Rehan had to grow into the more subdued role of Viola, but she eventually excelled in that as well. A critic called it “one of the best Shakespearean interpretations of the time.” Rehan wore the costume shown here when she played Viola disguised as the young male servant, Cesario, in Twelfth Night. You see a printed version of the play with Rehan's signature , as well as a costume design for Cesario, and a photograph of Cesario and Malvolio from the production in the exhibition along with the costume itself.
Julia Marlowe (1866-1950) and E. H. Sothern (1859-1933) were both English actors who made their careers in the United States. Marlowe was a successful actor in her own right, preferring classical plays such as Shakespeare’s to the modern drama of Shaw and Ibsen. She then met E.H. Sothern and toured North America with him from 1904 through 1924, sharing direction of the plays, as well as managing and finances. They married in 1911.
Marlowe premiered as Juliet in New York in 1887, and when she and Sothern later took their production of Romeo and Juliet across the country, it became the standard rendition of the play for a generation. They performed Romeo and Juliet at the Belasco Theatre in Washington, DC in 1912. In the exhibition, you can see one of her Juliet costumes along with two photographs from the 1904 production, including the one above.
Theater - especially comedy and variety shows - was a popular form of entertainment for the thousands of immigrants who arrived from the mid-19th century through the years up to World War I. These Germans, Poles, Russians, Italians and other European immigrants, settled on the East Coast but also traveled westward. Soon they supported Shakespeare in translation or in bi-lingual productions; Antonio Maiori presented an Italian Hamlet in New York's Bowery around 1901.
1916 marked the 300th anniversary of Shakespeare’s death. Across the country, people remembered Shakespeare in 1916 with local events in theaters, schools, museums, and libraries. They could even purchase a calendar with quotes from Shakespeare or the King James Bible accompanying each day, and longer excerpts and essays on Shakespeare and Christianity at the beginning of each month, like the one seen above.
Paul Robeson (1898-1976) began his acting career almost exactly 100 years after Ira Aldridge, another famous black actor who starred as Othello in Britain. In the 1930s, America was not yet ready for a black man to play the role of Othello, which had traditionally been performed by white actors in black face. Robeson therefore went to London where he starred in Othello with Peggy Ashcroft as Desdemona. In 1943 Robeson finally appeared as Othello on Broadway, in a much-acclaimed production that ran for 296 performances. Even while touring America in the 1940s, Robeson faced segregation, but his Othello was a triumph. Robeson himself said, "I’m acting, and I'm talking for the Negroes in the way only Shakespeare can."

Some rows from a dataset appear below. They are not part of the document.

Relaxed structures: Sb(0001) on LiNbO3(11−20) (lithium niobate structure)

The metal film is strained to fit the substrate, and the learned potential PET-MAD placed it. DFT then relaxed the substrate's upper half and the film's two nearest planes, with the rest of the film rigid.

The substrate's slab alone (24 Li, 24 Nb and 72 O atoms), relaxed in r2SCAN+rVV10:
120
Lattice="-6.9799 5.4546 0 -8.5252 -10.9092 0 0 0 32.7339" pbc="T T F"
O -12.643 -4.038 5.5
O -5.148 -4.038 5.5
O -4.633 1.416 5.5
O -9.646 -5.815 5.589
O -9.131 -0.36 5.589
O -1.636 -0.36 5.589
O -7.847 -7.827 5.725
O -7.332 -2.372 5.725
O -6.816 3.083 5.725
Li -8.387 -10.443 6.167
Li -11.512 -5.349 6.216
Li -7.872 -4.988 6.167
Li -10.997 0.106 6.216
Li -3.502 0.106 6.216
Li -7.357 0.466 6.167
Nb -13.027 -2.584 6.416
Nb -5.532 -2.584 6.416
Nb -5.017 2.871 6.416
O -11.599 -7.449 6.51
Nb -9.613 -7.36 6.497
O -11.084 -1.994 6.51
O -3.589 -1.994 6.51
Nb -9.098 -1.906 6.497
Nb -1.603 -1.905 6.497
O -13.835 -5.956 7.259
O -6.34 -5.956 7.259
O -5.825 -0.501 7.259
O -9.406 -9.328 7.388
O -8.891 -3.874 7.388
O -8.376 1.581 7.388
O -9.112 -6.659 8.132
O -13.429 -3.222 8.112
O -5.934 -3.222 8.112
O -8.597 -1.205 8.132
O -1.102 -1.205 8.132
O -5.418 2.232 8.112
O -11.375 -4.878 8.302
O -3.88 -4.878 8.302
O -3.365 0.577 8.302
Nb -13.389 -5.2 8.887
Nb -5.894 -5.2 8.887
Nb -9.587 -4.783 8.903
Nb -5.379 0.254 8.887
Nb -9.072 0.672 8.903
Nb -1.577 0.672 8.903
Li -8.176 -8.136 9.07
Li -7.661 -2.682 9.07
Li -7.146 2.773 9.07
Li -11.607 -2.791 9.195
Li -4.112 -2.791 9.195
Li -3.597 2.664 9.195
O -8.117 -10.308 9.646
O -7.602 -4.854 9.646
O -7.087 0.601 9.646
O -10.257 -8.636 9.889
O -9.742 -3.182 9.889
O -9.227 2.273 9.889
O -12.843 -6.616 9.973
O -5.348 -6.616 9.973
O -4.833 -1.161 9.973
O -10.034 -5.909 10.606
O -12.611 -3.909 10.591
O -5.117 -3.908 10.591
O -9.521 -0.453 10.607
O -2.026 -0.454 10.605
O -4.601 1.545 10.589
O -7.829 -7.561 10.941
O -7.314 -2.102 10.941
O -6.799 3.348 10.939
Li -11.869 -5.531 11.329
Li -4.377 -5.531 11.33
Li -3.861 -0.076 11.329
Li -15.373 -5.398 11.469
Li -7.876 -5.399 11.467
Li -7.358 0.057 11.469
Nb -9.829 -7.498 11.613
Nb -9.316 -2.041 11.613
Nb -1.822 -2.043 11.612
Nb -13.101 -2.482 11.684
Nb -5.606 -2.479 11.682
Nb -5.091 2.974 11.678
O -11.619 -7.614 12.23
O -11.104 -2.156 12.233
O -3.61 -2.157 12.232
O -9.358 -9.374 12.388
O -13.642 -5.942 12.44
O -6.151 -5.942 12.441
O -8.84 -3.917 12.386
O -5.631 -0.484 12.445
O -8.325 1.536 12.387
O -9.172 -6.568 13.122
O -8.656 -1.113 13.123
O -1.162 -1.114 13.118
O -13.573 -3.219 13.318
O -6.076 -3.216 13.316
O -5.548 2.243 13.319
O -11.309 -4.664 14.044
O -3.814 -4.671 14.045
Nb -9.332 -4.605 14.028
Nb -1.316 0.849 14.034
Nb -8.816 0.851 14.03
Nb -13.259 -5.292 14.134
Nb -5.766 -5.289 14.133
Nb -5.249 0.166 14.14
O -3.295 0.785 14.064
Li -11.739 -8.055 14.328
Li -8.107 -7.57 14.401
Li -11.185 -2.585 14.355
Li -3.694 -2.586 14.353
Li -7.598 -2.131 14.393
Li -7.085 3.343 14.401
O -15.087 -5.215 14.801
O -7.591 -5.192 14.8
O -7.074 0.275 14.803
O -8.793 2.392 14.946
O -9.786 -8.527 14.955
O -9.298 -3.069 14.951
O -12.801 -6.72 15.054
O -5.324 -6.723 15.055
O -4.814 -1.271 15.059

The substrate's slab alone (24 Li, 24 Nb and 72 O atoms), relaxed in r2SCAN+rVV10:
120
Lattice="-6.9799 5.4546 0 -8.5252 -10.9092 0 0 0 32.7339" pbc="T T F"
O -12.643 -4.038 5.5
O -5.148 -4.038 5.5
O -4.633 1.416 5.5
O -9.646 -5.815 5.589
O -9.131 -0.36 5.589
O -1.636 -0.36 5.589
O -7.847 -7.827 5.725
O -7.332 -2.372 5.725
O -6.816 3.083 5.725
Li -8.387 -10.443 6.167
Li -11.512 -5.349 6.216
Li -7.872 -4.988 6.167
Li -10.997 0.106 6.216
Li -3.502 0.106 6.216
Li -7.357 0.466 6.167
Nb -13.027 -2.584 6.416
Nb -5.532 -2.584 6.416
Nb -5.017 2.871 6.416
O -11.599 -7.449 6.51
Nb -9.613 -7.36 6.497
O -11.084 -1.994 6.51
O -3.589 -1.994 6.51
Nb -9.098 -1.906 6.497
Nb -1.603 -1.905 6.497
O -13.835 -5.956 7.259
O -6.34 -5.956 7.259
O -5.825 -0.501 7.259
O -9.406 -9.328 7.388
O -8.891 -3.874 7.388
O -8.376 1.581 7.388
O -9.112 -6.659 8.132
O -13.429 -3.222 8.112
O -5.934 -3.222 8.112
O -8.597 -1.205 8.132
O -1.102 -1.205 8.132
O -5.418 2.232 8.112
O -11.375 -4.878 8.302
O -3.88 -4.878 8.302
O -3.365 0.577 8.302
Nb -13.389 -5.2 8.887
Nb -5.894 -5.2 8.887
Nb -9.587 -4.783 8.903
Nb -5.379 0.254 8.887
Nb -9.072 0.672 8.903
Nb -1.577 0.672 8.903
Li -8.176 -8.136 9.07
Li -7.661 -2.682 9.07
Li -7.146 2.773 9.07
Li -11.607 -2.791 9.195
Li -4.112 -2.791 9.195
Li -3.597 2.664 9.195
O -8.117 -10.308 9.646
O -7.602 -4.854 9.646
O -7.087 0.601 9.646
O -10.257 -8.636 9.889
O -9.742 -3.182 9.889
O -9.227 2.273 9.889
O -12.843 -6.616 9.973
O -5.348 -6.616 9.973
O -4.833 -1.161 9.973
O -10.038 -5.906 10.606
O -12.609 -3.909 10.588
O -5.114 -3.909 10.588
O -9.523 -0.451 10.606
O -2.028 -0.451 10.606
O -4.599 1.545 10.588
O -7.833 -7.563 10.934
O -7.318 -2.108 10.934
O -6.803 3.346 10.934
Li -11.876 -5.53 11.333
Li -4.381 -5.53 11.333
Li -3.866 -0.075 11.333
Li -15.377 -5.397 11.469
Li -7.882 -5.397 11.469
Li -7.367 0.057 11.469
Nb -9.835 -7.496 11.612
Nb -9.32 -2.042 11.612
Nb -1.825 -2.042 11.612
Nb -13.105 -2.478 11.676
Nb -5.61 -2.478 11.676
Nb -5.095 2.976 11.676
O -11.624 -7.608 12.232
O -11.109 -2.153 12.232
O -3.614 -2.153 12.232
O -9.365 -9.375 12.389
O -13.657 -5.942 12.44
O -6.162 -5.942 12.44
O -8.85 -3.921 12.389
O -5.647 -0.487 12.44
O -8.335 1.534 12.389
O -9.166 -6.573 13.12
O -8.651 -1.119 13.12
O -1.156 -1.119 13.12
O -13.575 -3.217 13.31
O -6.08 -3.217 13.31
O -5.565 2.238 13.31
O -11.323 -4.686 14.044
O -3.828 -4.686 14.044
Nb -9.344 -4.609 14.03
Nb -8.829 0.846 14.03
O -3.312 0.769 14.044
Nb -1.334 0.846 14.03
Nb -13.272 -5.292 14.136
Nb -5.777 -5.292 14.136
Nb -5.262 0.163 14.136
Li -11.731 -8.049 14.345
Li -11.216 -2.595 14.345
Li -3.721 -2.595 14.345
Li -8.125 -7.625 14.378
Li -7.61 -2.171 14.378
Li -7.094 3.284 14.378
O -15.093 -5.157 14.804
O -7.598 -5.157 14.804
O -7.083 0.298 14.804
O -9.849 -8.517 14.942
O -9.334 -3.063 14.942
O -8.819 2.392 14.942
O -12.852 -6.733 15.057
O -5.357 -6.733 15.057
O -4.842 -1.279 15.057

The strained film alone (48 Sb atoms), relaxed in r2SCAN+rVV10:
48
Lattice="-6.9799 5.4546 0 -8.5252 -10.9092 0 0 0 32.7339" pbc="T T F"
Sb -9.743 -6.161 16.919
Sb -5.867 -4.797 16.919
Sb -13.233 -3.434 16.919
Sb -9.357 -2.07 16.919
Sb -5.481 -0.706 16.919
Sb -1.604 0.657 16.919
Sb -8.971 2.021 16.919
Sb -5.094 3.384 16.919
Sb -11.215 -8.044 18.463
Sb -7.339 -6.68 18.463
Sb -14.705 -5.317 18.463
Sb -10.828 -3.953 18.463
Sb -6.952 -2.589 18.463
Sb -3.076 -1.226 18.463
Sb -10.442 0.138 18.463
Sb -6.566 1.501 18.463
Sb -8.894 -8.669 20.935
Sb -12.383 -5.942 20.935
Sb -8.507 -4.579 20.935
Sb -4.631 -3.215 20.935
Sb -11.997 -1.851 20.935
Sb -8.121 -0.488 20.935
Sb -4.245 0.876 20.935
Sb -7.735 3.603 20.935
Sb -9.928 -6.397 22.445
Sb -6.052 -5.033 22.445
Sb -13.418 -3.67 22.445
Sb -9.542 -2.306 22.445
Sb -5.665 -0.942 22.445
Sb -1.789 0.421 22.445
Sb -9.155 1.785 22.445
Sb -5.279 3.149 22.445
Sb -11.349 -8.215 24.716
Sb -7.473 -6.851 24.716
Sb -14.839 -5.488 24.716
Sb -10.963 -4.124 24.716
Sb -7.086 -2.76 24.716
Sb -3.21 -1.397 24.716
Sb -10.576 -0.033 24.716
Sb -6.7 1.33 24.716
Sb -8.894 -8.669 26.226
Sb -12.383 -5.942 26.226
Sb -8.507 -4.579 26.226
Sb -4.631 -3.215 26.226
Sb -11.997 -1.851 26.226
Sb -8.121 -0.488 26.226
Sb -4.245 0.876 26.226
Sb -7.735 3.603 26.226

Shown above is the costume design by Robert Edmund Jones for Paul Robeson’s 1943 American Othello.
Meet the Curator
As the Folger’s Louis B. Thalheimer Associate Librarian and Head of Reference, Georgianna Ziegler brings an in-depth knowledge of the library's Shakespeare holdings to this quintessentially Shakespearean exhibition. A past president of the Shakespeare Association of America, Ziegler has curated a number of Folger exhibitions, including Shakespeare’s the Thing, Shakespeare's Sisters, Elizabeth I: Then and Now, and Shakespeare's Unruly Women, and has co-curated Marketing Shakespeare and Golden Lads and Lasses, among others. She is the author of numerous journal and reference articles. Before coming to the Folger in 1992, Ziegler taught Shakespeare and was curator of the University of Pennsylvania’s Furness Shakespeare Library.